Flexibits is hoping to do for contacts what it did for calendars on the Mac with its new Cardhop app. Cardhop lets you organize and manage your contacts from the Mac menu bar with the same interactivity Flexibits brought to Fantastical.
Cardhop uses natural language to create or edit contacts. Typing, “Bryan Chaffin @TMOBryan,” for example, adds Bryan’s Twitter name to his contact card.
The app can start new email messages, FaceTime calls, Twitter posts, Skype calls, and more with natural language commands . It also links to your iPhone via Bluetooth so typing, “call Bryan C” starts a new call for you.

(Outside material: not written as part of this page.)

S-substituted amorphous HfO2 (0.8 O/nm² replaced, initially bare surface), 1.20 nm² cell by r²SCAN+rVV10 (remark: one patch of a glass that a learned potential made) → vacuum-referenced VBM of the slab's upper half -6.91 eV, LUMO energy of the top half of the slab with respect to the vacuum level -2.83 eV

Flexibits sees Apple’s notes field in its own Contacts app as an underused tool, so they made notes in Cardhop easy to see and edit. They say Cardhop’s approach makes adding information quick and always showing the notes field help you keep track of important information about the people you interact with.
Cardhop uses the same database as Apple’s own Contacts app so you don’t need to re-enter any data. Syncing between your Mac, iPhone, and iPad through iCloud works, too.
We’ve been testing Cardhop and its approach to dealing with our long contacts lists feels more proactive than Apple’s own Contacts app. Finding contact entries feels more natural, too, because you aren’t jumping into a separate app and natural language queries are easier than hopping through lots of data fields.
Cardhop requires a Mac running macOS El Capitan 10.11 or higher. It costs US$19.99, but is temporarily available for $14.99 through the Flexibits website or Apple’s Mac App Store.